WHAT TO WORK ON:
Repeat the lines below exactly as written, please, from the line with "Computed values" to the line with "[r²SCAN] orthorhombic InSn2S4", both lines included, and no others.

RECORDS SHOWN:

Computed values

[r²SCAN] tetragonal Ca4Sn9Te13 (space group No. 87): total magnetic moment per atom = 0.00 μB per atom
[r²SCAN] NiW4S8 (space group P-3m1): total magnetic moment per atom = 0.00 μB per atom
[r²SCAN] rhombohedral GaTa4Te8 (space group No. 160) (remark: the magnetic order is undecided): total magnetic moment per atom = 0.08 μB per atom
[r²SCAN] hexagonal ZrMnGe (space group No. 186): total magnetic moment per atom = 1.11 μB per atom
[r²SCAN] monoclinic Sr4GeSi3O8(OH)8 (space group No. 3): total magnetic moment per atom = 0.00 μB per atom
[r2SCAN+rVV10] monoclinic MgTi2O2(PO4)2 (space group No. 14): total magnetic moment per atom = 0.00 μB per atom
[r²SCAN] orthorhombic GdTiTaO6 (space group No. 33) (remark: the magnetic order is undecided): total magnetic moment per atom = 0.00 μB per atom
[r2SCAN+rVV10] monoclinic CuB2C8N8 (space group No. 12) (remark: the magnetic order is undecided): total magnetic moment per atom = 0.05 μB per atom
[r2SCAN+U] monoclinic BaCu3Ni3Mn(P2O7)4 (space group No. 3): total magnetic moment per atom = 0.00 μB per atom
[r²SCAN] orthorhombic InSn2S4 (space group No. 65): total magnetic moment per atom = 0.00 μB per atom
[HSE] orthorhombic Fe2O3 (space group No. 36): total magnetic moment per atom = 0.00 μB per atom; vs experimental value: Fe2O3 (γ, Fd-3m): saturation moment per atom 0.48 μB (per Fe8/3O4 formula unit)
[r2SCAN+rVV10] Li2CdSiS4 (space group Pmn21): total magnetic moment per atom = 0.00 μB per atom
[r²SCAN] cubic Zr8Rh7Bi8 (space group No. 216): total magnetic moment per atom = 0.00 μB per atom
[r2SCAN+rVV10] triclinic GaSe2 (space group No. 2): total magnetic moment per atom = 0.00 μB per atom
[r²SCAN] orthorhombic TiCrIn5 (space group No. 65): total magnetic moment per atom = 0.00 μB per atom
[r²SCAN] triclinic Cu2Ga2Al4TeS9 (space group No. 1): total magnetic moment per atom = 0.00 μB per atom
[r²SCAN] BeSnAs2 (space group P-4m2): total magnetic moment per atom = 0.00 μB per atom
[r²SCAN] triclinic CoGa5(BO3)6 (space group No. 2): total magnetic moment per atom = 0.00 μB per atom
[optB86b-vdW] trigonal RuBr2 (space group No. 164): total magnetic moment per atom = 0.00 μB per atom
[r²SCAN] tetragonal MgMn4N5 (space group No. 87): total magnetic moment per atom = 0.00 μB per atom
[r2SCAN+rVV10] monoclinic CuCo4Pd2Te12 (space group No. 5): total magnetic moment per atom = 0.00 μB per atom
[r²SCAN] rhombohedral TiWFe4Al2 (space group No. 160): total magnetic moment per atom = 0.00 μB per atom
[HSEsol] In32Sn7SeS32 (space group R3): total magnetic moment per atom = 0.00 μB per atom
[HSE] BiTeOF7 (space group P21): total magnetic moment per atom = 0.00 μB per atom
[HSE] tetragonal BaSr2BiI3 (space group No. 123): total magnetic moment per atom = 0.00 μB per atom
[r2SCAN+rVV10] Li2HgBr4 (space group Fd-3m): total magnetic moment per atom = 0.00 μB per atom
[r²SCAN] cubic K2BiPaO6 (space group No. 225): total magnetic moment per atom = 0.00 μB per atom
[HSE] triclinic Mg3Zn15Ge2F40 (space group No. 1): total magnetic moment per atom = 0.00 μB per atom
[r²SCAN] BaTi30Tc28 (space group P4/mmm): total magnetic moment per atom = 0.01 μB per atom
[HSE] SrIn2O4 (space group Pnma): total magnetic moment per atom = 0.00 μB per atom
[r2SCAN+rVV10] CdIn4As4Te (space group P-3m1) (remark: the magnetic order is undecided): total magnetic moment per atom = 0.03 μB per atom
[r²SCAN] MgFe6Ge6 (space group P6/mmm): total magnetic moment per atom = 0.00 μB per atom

---

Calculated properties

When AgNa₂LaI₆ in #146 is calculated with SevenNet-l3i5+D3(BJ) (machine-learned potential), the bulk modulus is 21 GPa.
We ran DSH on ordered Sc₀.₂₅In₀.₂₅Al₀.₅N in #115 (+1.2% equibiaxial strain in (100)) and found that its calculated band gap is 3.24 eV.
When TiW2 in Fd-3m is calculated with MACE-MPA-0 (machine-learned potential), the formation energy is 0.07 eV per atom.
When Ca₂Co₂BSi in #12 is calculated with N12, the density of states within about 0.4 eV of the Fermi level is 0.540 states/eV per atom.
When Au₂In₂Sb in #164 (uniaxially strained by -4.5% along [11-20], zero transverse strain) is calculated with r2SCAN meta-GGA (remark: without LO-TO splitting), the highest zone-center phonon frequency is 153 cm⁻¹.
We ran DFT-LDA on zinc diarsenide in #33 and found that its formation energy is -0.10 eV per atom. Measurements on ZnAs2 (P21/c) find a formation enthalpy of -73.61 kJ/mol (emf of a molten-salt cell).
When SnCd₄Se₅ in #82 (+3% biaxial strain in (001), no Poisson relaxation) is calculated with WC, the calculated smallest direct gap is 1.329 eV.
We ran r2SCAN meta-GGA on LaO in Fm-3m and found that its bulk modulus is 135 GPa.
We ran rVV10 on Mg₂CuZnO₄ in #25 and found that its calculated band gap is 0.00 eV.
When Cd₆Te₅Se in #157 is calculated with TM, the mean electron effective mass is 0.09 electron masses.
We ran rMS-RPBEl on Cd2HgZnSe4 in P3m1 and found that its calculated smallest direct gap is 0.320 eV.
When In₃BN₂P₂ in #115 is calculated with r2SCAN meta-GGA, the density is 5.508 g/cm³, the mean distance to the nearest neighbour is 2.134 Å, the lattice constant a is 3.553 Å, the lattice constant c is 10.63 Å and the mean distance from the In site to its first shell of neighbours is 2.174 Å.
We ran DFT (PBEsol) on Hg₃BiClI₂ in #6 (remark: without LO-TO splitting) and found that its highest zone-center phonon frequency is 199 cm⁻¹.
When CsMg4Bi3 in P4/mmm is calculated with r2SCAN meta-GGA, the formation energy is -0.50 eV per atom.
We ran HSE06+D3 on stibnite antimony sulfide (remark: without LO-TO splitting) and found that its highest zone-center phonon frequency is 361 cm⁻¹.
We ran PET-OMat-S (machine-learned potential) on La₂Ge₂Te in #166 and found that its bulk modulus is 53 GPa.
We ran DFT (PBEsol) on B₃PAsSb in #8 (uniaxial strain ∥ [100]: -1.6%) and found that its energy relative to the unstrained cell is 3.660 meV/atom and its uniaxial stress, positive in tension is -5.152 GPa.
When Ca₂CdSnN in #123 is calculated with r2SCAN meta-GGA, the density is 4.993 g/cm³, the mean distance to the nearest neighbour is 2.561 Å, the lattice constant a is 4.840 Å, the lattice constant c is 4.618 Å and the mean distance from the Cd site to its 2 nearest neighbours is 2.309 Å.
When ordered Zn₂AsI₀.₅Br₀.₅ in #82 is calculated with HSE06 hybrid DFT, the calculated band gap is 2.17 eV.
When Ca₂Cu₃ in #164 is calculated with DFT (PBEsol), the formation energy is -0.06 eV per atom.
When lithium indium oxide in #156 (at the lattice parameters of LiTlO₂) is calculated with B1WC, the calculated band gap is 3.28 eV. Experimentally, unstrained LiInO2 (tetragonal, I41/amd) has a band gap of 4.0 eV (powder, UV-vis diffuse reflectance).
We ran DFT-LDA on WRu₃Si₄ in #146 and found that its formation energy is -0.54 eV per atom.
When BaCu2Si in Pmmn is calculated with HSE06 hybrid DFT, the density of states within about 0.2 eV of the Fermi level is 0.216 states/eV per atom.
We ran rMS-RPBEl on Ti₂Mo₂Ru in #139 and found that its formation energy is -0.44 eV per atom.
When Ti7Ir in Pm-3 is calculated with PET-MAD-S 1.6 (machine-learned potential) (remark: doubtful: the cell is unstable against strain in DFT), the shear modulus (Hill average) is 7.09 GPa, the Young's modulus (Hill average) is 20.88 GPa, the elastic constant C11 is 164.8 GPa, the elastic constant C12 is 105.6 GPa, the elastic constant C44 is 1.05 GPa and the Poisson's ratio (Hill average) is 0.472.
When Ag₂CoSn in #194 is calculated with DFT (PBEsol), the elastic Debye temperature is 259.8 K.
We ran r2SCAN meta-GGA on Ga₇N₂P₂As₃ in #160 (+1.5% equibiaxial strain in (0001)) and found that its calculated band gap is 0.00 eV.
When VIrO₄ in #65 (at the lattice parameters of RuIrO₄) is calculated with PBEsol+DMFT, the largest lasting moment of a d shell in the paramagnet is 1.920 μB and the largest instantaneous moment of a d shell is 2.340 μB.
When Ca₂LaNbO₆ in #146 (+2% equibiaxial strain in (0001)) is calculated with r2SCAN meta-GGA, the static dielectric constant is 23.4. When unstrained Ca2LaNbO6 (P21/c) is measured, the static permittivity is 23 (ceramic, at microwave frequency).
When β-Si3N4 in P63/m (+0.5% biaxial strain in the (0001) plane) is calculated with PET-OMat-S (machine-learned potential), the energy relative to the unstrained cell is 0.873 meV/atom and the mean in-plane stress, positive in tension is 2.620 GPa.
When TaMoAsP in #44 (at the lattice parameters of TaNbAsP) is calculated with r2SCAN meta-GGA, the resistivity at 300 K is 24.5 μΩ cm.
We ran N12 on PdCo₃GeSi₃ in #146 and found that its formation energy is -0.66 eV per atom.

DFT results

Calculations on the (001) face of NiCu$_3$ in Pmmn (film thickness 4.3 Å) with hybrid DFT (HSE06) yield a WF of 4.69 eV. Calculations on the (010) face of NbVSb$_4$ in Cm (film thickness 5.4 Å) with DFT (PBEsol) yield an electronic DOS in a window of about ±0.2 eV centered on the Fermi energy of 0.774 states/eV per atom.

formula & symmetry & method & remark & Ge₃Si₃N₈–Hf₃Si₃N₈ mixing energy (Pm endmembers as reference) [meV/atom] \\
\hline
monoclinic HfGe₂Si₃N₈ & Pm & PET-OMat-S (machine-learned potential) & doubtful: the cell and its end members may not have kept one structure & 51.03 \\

ANSWER TO THE EXERCISE:
Computed values

[r²SCAN] tetragonal Ca4Sn9Te13 (space group No. 87): total magnetic moment per atom = 0.00 μB per atom
[r²SCAN] NiW4S8 (space group P-3m1): total magnetic moment per atom = 0.00 μB per atom
[r²SCAN] rhombohedral GaTa4Te8 (space group No. 160) (remark: the magnetic order is undecided): total magnetic moment per atom = 0.08 μB per atom
[r²SCAN] hexagonal ZrMnGe (space group No. 186): total magnetic moment per atom = 1.11 μB per atom
[r²SCAN] monoclinic Sr4GeSi3O8(OH)8 (space group No. 3): total magnetic moment per atom = 0.00 μB per atom
[r2SCAN+rVV10] monoclinic MgTi2O2(PO4)2 (space group No. 14): total magnetic moment per atom = 0.00 μB per atom
[r²SCAN] orthorhombic GdTiTaO6 (space group No. 33) (remark: the magnetic order is undecided): total magnetic moment per atom = 0.00 μB per atom
[r2SCAN+rVV10] monoclinic CuB2C8N8 (space group No. 12) (remark: the magnetic order is undecided): total magnetic moment per atom = 0.05 μB per atom
[r2SCAN+U] monoclinic BaCu3Ni3Mn(P2O7)4 (space group No. 3): total magnetic moment per atom = 0.00 μB per atom
[r²SCAN] orthorhombic InSn2S4 (space group No. 65): total magnetic moment per atom = 0.00 μB per atom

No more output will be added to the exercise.